Reputation: 193
I am using rg + perf to measure mmap performance against pread, using minor page fault
as a performance indicator. Here is the result:
perf stat -e major-faults,minor-faults rg -j1 -F 123 a-big-file --mmap
0 major-faults
509 minor-faults
0.002241400 seconds time elapsed
0.000000000 seconds user
0.002221000 seconds sys
perf stat -e major-faults,minor-faults rg -j1 -F 123 a-big-file --no-mmap
0 major-faults
396 minor-faults
0.002911774 seconds time elapsed
0.002890000 seconds user
0.000000000 seconds sys
Performance counter stats for rg -j1 -F 123 empty_file --mmap
:
0 major-faults
393 minor-faults
0.001652534 seconds time elapsed
0.000000000 seconds user
0.001648000 seconds sys
It seems that using mmap causes more page faults, does any one know how to do a deep tracing of Linux, so that code that incurs minor page faults could be shown? Currently my suspicion is munmap.
Upvotes: 0
Views: 115
Reputation: 365517
Using mmap
to read a big file normally involves soft (minor) page faults when you first touch the mmaped region, unless you use MAP_POPULATE
(which also waits for I/O if it wasn't already hot in pagecache, so most programs don't want that.)

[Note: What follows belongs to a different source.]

Calculated properties

According to harmonic transition-state theory on optB88-vdW//rev-vdW-DF2, the reaction COOH* → CO* + OH* on Ir(211) (remark: the same calculation in rev-vdW-DF2 missed its lab check on barriers) has a log10 of the forward rate constant in s⁻¹ (200 °C) of 9.6, a log10 of the forward rate constant in s⁻¹ (300 °C) of 10.3, a log10 of the forward rate constant in s⁻¹ (400 °C) of 10.8 and a log10 of the backward rate constant in s⁻¹ (300 °C, per site at unit coverages) of 0.0.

Fault-around (wiring neighbouring pages into the page tables when one faults) makes the fault cost usually not too bad. The kernel should notice a sequential read pattern in the page faults and wire up multiple pages instead of just the one that faulted.
madvise(MADV_SEQUENTIAL)
might help with that, or maybe only with I/O from disk. Doing MADV_POPULATE_READ
from another thread might be a good idea; IDK I haven't tested. MAP_POPULATE
on the initial mmap has the downside of not letting mmap return so you can't even get started reading the file, and can't overlap computation with I/O. But getting the kernel working on checking the pages and wiring them into your page table in parallel with whatever you're doing could be helpful.
perf record -e page-faults
should be able to record the faulting instructions. Since your program doesn't trigger any major page faults (that have to sleep for I/O, since your big file isn't so big that the kernel can't keep it hot in the pagecache), the only page-faults will be the minor ones.
(I didn't test this, and IDK what the default sample granularity is for the page-faults
event; IDK if it would record a sample for every page fault by default.)
Upvotes: 0